Quasi-Isolated Network Slicing for Multi-Access Edge Computing

• Published in: IEEE communications letters Vol. 28; no. 5; pp. 1236 - 1240
• Main Authors: Koutsioumpa, Vasiliki I., Mitsiou, Nikos A., Tegos, Sotiris A., Diamantoulakis, Panagiotis D., Sarigiannidis, Panagiotis G., Karagiannidis, George K.
• Format: Journal Article
• Language: English
• Published: New York IEEE 01.05.2024; The Institute of Electrical and Electronics Engineers, Inc. (IEEE)

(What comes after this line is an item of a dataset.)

Surrogate-model predictions

Formula	System	Theory	Remark	(1+/2+) defect level above the top of the valence band [eV]
wurtzite gallium nitride	complex formed by a K dopant on a Ga site and a native N interstitial (K_{Ga}–N_{i})	surrogate HSE06 hybrid DFT	shallow levels aren't counted	0.22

• Subjects: Broadband; Data processing; Decoding; Devices; Edge computing; feMBB; MEC; Mobile computing; Multiple access; Network slicing; Optimization; Protocols; QI network; Quality of service; RSMA; Servers; Splitting; Task analysis; umMTC; Uplink
• ISSN: 1089-7798; 1558-2558
• DOI: 10.1109/LCOMM.2024.3374816

Network slicing via next-generation multiple access techniques and multi-access edge computing (MEC) are considered key enablers for meeting the heterogeneous quality of service requirements of the sixth-generation (6G) networks. Thus, in this work, we investigate the coexistence of further enhanced mobile broadband (feMBB) and ultra-massive machine-type communications (umMTC) devices in a quasi-isolated (QI) heterogeneous uplink MEC network, where users of both services share the same resources, interfering with each other. The feMBB users can partially offload their data to the MEC server utilizing the rate-splitting multiple access (RSMA) protocol, while the umMTC users perform only full offloading. We formulate and optimally solve the problem of maximizing the number of umMTC devices subject to data processing time and data rate constraints by adjusting both the decoding order of the users and the power splitting factor of the RSMA, while a closed-form expression for the optimal partial offloading factor of the feMBBs devices is derived. Simulation results verify that utilizing the RSMA protocol, the QI MEC network has the potential to support more umMTC devices compared to the isolated one.